There’s a lot to love about Stan’s, which has been holding down its Westwood Village corner since 1965; owner Stan Berman still comes in early every morning to make the doughnuts by hand in dozens of varieties. His most famous creations are the ones with peanut butter (including a Reese’s peanut butter pocket), and his peanut butter and banana doughnut, topped with chocolate chips, will haunt your dreams. Thankfully, they ship nationwide; we advise taking them up on their offer.
Every Saturday and Sunday morning, a handful of doughnuts in several varieties are fried up at Thomas Keller’s Bouchon Bistro before it opens for lunch. They are served (very quickly) at his next-door bakery. At about $3 each, they’re not cheap, but the rich confections of brioche-like, buttery dough filled with fresh-made, seasonal preserves demonstrate creative ingenuity and an adherence to only fresh, seasonal ingredients. The end result is something the country’s most renowned chef can be proud to tack his name to.
Wake up early and get to Loyless in the morning, because when this places sells out of doughnuts, they close — and they always sell out before noon. This southern Alabama landmark is family-owned and no-frills, and the doughnuts are handmade every morning by the husband and wife duo of owners Eva and Garland Loyless. Loyless represents a dying breed; it’s Americana at its finest. Keep it simple and opt for a chocolate-glazed: it’ll be warm, soft, and comforting.
This little shop, nestled into a cozy corner of Brooklyn’s Bedford-Stuyvesant neighborhood (there’s also a recently opened second location near Madison Square Park), is quietly turning out some spectacular doughnuts. The owners of Dough stick to yeast as opposed to cake doughnuts, and it’s a recipe that they’ve perfected. The key is freshness — freshly fried doughnuts are near-constantly brought out of the kitchen. The offerings change consistently, but never cease to surprise. Passion fruit, hibiscus, Earl Grey, blood orange, chocolate glazed… you might just have to return a few times before your cravings for these doughnuts will be satisfied. But they most likely never will be. If you see the lemon poppy doughnut on offer, make sure you buy a couple: big, light, fluffy, and bursting with bright, lemony goodness, one bite of these will put a smile on your face 100 percent of the time.
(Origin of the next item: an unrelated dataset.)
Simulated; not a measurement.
{"formula": "Ba8SrIn4N", "space_group": "I4/m", "property": "orbital make-up of the electronic states", "method": {"name": "r²SCAN, with Löwdin's projections of the states", "program": "our DFT code", "known_error": "In our tests on 61 crystals, our DFT code and VASP agreed within 0.05 eV on a centre and 1 point on a share nine times in ten, but another choice of orbitals often changes a share by 10 to 60% of itself, and typically moves a centre by 0.1 eV, or by 0.3 for an early metal's d and 0.7 for a metal's p."}, "notes": ["Our DFT code projects the states on free atoms' orbitals, made orthogonal by Löwdin's method, and our own script averages over energy, so counts and shares are approximate."], "caution": "The crystal's structure or ground state is in some doubt; see the notes after the results.", "values": {"filled_shells": null, "shares_at_the_fermi_level_percent": null}, "structure": {"cell": {"a": 14.073, "c": 5.848}, "sites": [["Ba", "8h", 0.1132, 0.3592, 0], ["Ba", "8h", 0.3323, 0.5868, 0], ["Sr", "2a", 0, 0, 0], ["In", "8h", 0.1098, 0.7634, 0], ["N", "2b", 0, 0, 0.5]], "relaxed_in": "r²SCAN", "starting_structure": "a calculated one, made by putting other elements into a structure from the Materials Project or the Crystallography Open Database and relaxing it with the learned potential PET-OMat"}, "ground_state": {"method": "r²SCAN", "program": "our DFT code", "energy_above_hull_meV_per_atom": 24, "magnetic_order": "antiferromagnetic"}, "notes_on_the_results": {"notes": ["A run for this analysis departs from the ground state's: a moment differs by 0.25 μB. So one of the two isn't converged, or they are in different states. For that reason its figures, which follow, don't count as the crystal's values. Filled states per atom, of the shells that this analysis covers, with their centre, and in brackets their mean energies around the 10% and the 90% mark: Ba 5p, 6.0 electrons at −14.15 eV (−14.60 to −13.52); In 5s, 1.7 electrons at −4.88 eV (−5.21 to −4.13); In 5p, 3.1 electrons at −0.65 eV (−1.42 to −0.12); N 2p, 4.7 electrons at −1.72 eV (−2.29 to −0.99). Energies are from the Fermi level, and states are counted down to −12 eV, or −17 for Ba 5p and In 5s. A shell may have gaps between its marks, and a little weight in a distant band can pull either one far out.", "A run for this analysis departs from the ground state's: a moment differs by 0.25 μB. So one of the two isn't converged, or they are in different states. For that reason its figures, which follow, don't count as the crystal's values. States at the Fermi level, per eV and per atom of each element: Ba 5d 0.455, Sr 4d 0.397, In 5s 0.019, In 5p 1.090 and N 2p 0.123. So the states there are 39% Ba 5d, 4% Sr 4d, 1% In 5s, 47% In 5p, 1% N 2p and 8% in other orbitals. The d shells of Ba and Sr are wide enough to take in part of their neighbours' states, so their shares can be too high. All the states, of both spins, per eV and atom: 0.665 at the Fermi level. Below it they average 1.040 over 0.3 eV and 0.880 over 1.5 eV, and above it 0.949 and 0.735. Averaged over about 0.1 eV, the curve that gives those means has 1.129 at its own Fermi level, so the figures at the Fermi level depend much on how the states are smeared and sampled. Within 1.5 eV of the Fermi level, and averaged over about 0.1 eV, that density is highest (1.13) at the Fermi level, and stays above half of that from −1.28 to +0.38 eV. It is lowest (0.38) at +0.50 eV.", "The remaining notes are on the crystal's structure and ground state.", "Only some starts reach its moments, and DFT often gives such a metal moments that the real one lacks, so this one's may not be real."]}, "run_times": {"this_property": ["Our DFT code, r²SCAN single point with density of states, 8 runs (14 atoms, 12×12×12 k-mesh for the density of states, spin-polarised): from 13 min (7×7×7 k-mesh) to 2.1 h (10×10×10 k-mesh) on 16 vCPUs (AMD EPYC), summing to 7.3 h.", "Of these, the runs added for the analysis of the shells (methods run: r²SCAN) used 55 vCPU-hours.", "Of these, the runs added for the analysis of the Fermi level (methods run: r²SCAN) used 61 vCPU-hours.", "A calculation may also rest on runs that weren't added for it."]}}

The unique orange-yellow doughnut that put Round Rock on the map gets its color from the high-quality fresh eggs that go into it. The recipes and ovens used to create these rings of perfection haven’t changed since the 1920s, and they sell for only 59 cents apiece. Forgo the "Texas Size" giant for the classic plain glazed. Simple and delicious.
While Doughnut Vault is not an easy place to score your doughnuts (they're only open until they sell out, which can take less than an hour), once you’ve made your precious purchase it’s nearly impossible not to leave the Doughnut Vault a very happy camper, in proud possession of the best doughnuts in America. The menu is gigantic, but narrow down your options to the cake doughnuts, which are surprisingly light and fresh. From there, your best bet is to keep it simple; a simple, sugary glaze will have you never looking at a cake doughnut the same way again.